Oxfordshire CC has reinstated the chief executive role and appointed the local authority’s county director Peter Clark to the post.
An assistant chief executive is to be appointed while the number of strategic director positions on the county council will be reduced from five to three.
It is anticipated the new senior management structure will save the council about £450,000 on top of about £300,000 it has already saved by not replacing former chief executive Joanna Simons following her departure last year.
Leader Ian Hudspeth (Con) told LGC the chief executive role had been reinstated as he wanted to “make sure the council is fit for purpose”.
The proposal was agreed at a meeting of full council yesterday following a review of the council’s senior management structure by Penna.
It was announced in February 2015 that Oxfordshire had decided to axe the chief executive post. Ms Simons, who had held the post for a decade, stepped down in June last year.
Since then the county has been operating with a county director – Mr Clark – who has also fulfilled the head of paid service role since July 2015.
In a report which went before councillors on Tuesday it said: “It is proposed that that the title ‘county director’ has served its purpose and that role should be re-designated as chief executive in the new structure.”
Cllr Hudspeth defended the arrangement of operating without a chief executive. He said it “worked very well” and that Mr Clark had delivered a “very good transformation programme”.
He said he wanted to make sure the council had a “robust” senior management structure in place and thought the new structure woul be “better”.
The report said the number of strategic directors would be reduced. The three new roles will cover the broad themes of people, communities, and resources.
Mr Clark is to take on the resources role.
It is proposed that the existing director of public health Jonathan McWilliam will take on the people role, in addition to their current responsibilities, on an interim basis.

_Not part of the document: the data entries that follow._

Computed values

r2SCAN, from the Fermi surface gives FeAl intermetallic (space group P4/mmm, No. 123) a ⟨ħω_p⟩ of 4.73 eV.
r2SCAN, from the Fermi surface predicts that ReRh (space group Pmma) has a ⟨ħω_p⟩ of 5.74 eV.
r2SCAN, from the Fermi surface gives Ta2MnAl3 (space group R-3m) a ⟨ħω_p⟩ of 2.12 eV.
r2SCAN, from the Fermi surface predicts that the titanium gold boride Ti3Au2B4 (space group P-3m1, No. 164) has a ⟨ħω_p⟩ of 2.80 eV.
r2SCAN, from the Fermi surface predicts that the barium hafnium tantalum oxide Ba2HfTaO6 (space group Fm-3m, No. 225) has a ⟨ħω_p⟩ of 3.59 eV.
r2SCAN, from the Fermi surface predicts that the nickel silicide Ni13Si3 (space group Im-3m, No. 229) has a ⟨ħω_p⟩ of 3.34 eV.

{"compound": "molybdenum(VI) oxide", "space_group": "Cmcm", "method": "rev-vdW-DF2", "average volume per atom [Å3/atom]": 12.7, "expt.": "MoO3 (Pnma): volume 12.69 Å³/atom (diffraction)"}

First-principles data

1T-platinum(IV) selenide (No. 164) by LDA => average volume per atom 19 Å³/atom; vs lab value: volume 20.18 Å³/atom (diffraction)
CsLaBi2O7 (No. 123), fixed CsLaNb2O7 cell by r2SCAN => nearest-neighbor distance averaged over all atoms 2.192 angstrom, ⟨dNN⟩ (Bi site, 5-fold coordination) 2.042 angstrom
Heusler AuAgZn2 by revPBE => average volume per atom 16 Å³/atom; vs lab value: volume 15.60 Å³/atom (diffraction)
Si3CO8 (No. 5), +1.5% biaxial strain in (001), no Poisson relaxation by PBEsol => nearest-neighbor distance averaged over all atoms 1.522 angstrom, shortest bond length from O to its first coordination sphere 1.385 angstrom, d_max from O to its first coordination shell 1.621 angstrom
Cr6GaAl (Pm-3), on the lattice of Mo6GaAl by PBEsol (remark: doubtful) => nearest-neighbor distance averaged over all atoms 2.276 angstrom, ⟨dNN⟩ (Cr site, 14-fold coordination) 2.864 angstrom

The county’s directors for children’s and adult services will report to him.
The strategic director of communities role is up for grabs while the assistant chief executive is expected to come from within the resources department.
The deputy director and corporate advisor roles will be “redesignated as directors unless there is a statutory element attached to the role”, the report said. In those instances officers will be referred to as the head of the relevant service.
Meanwhile, the existing chief legal officer Nick Graham will become the statutory monitoring officer.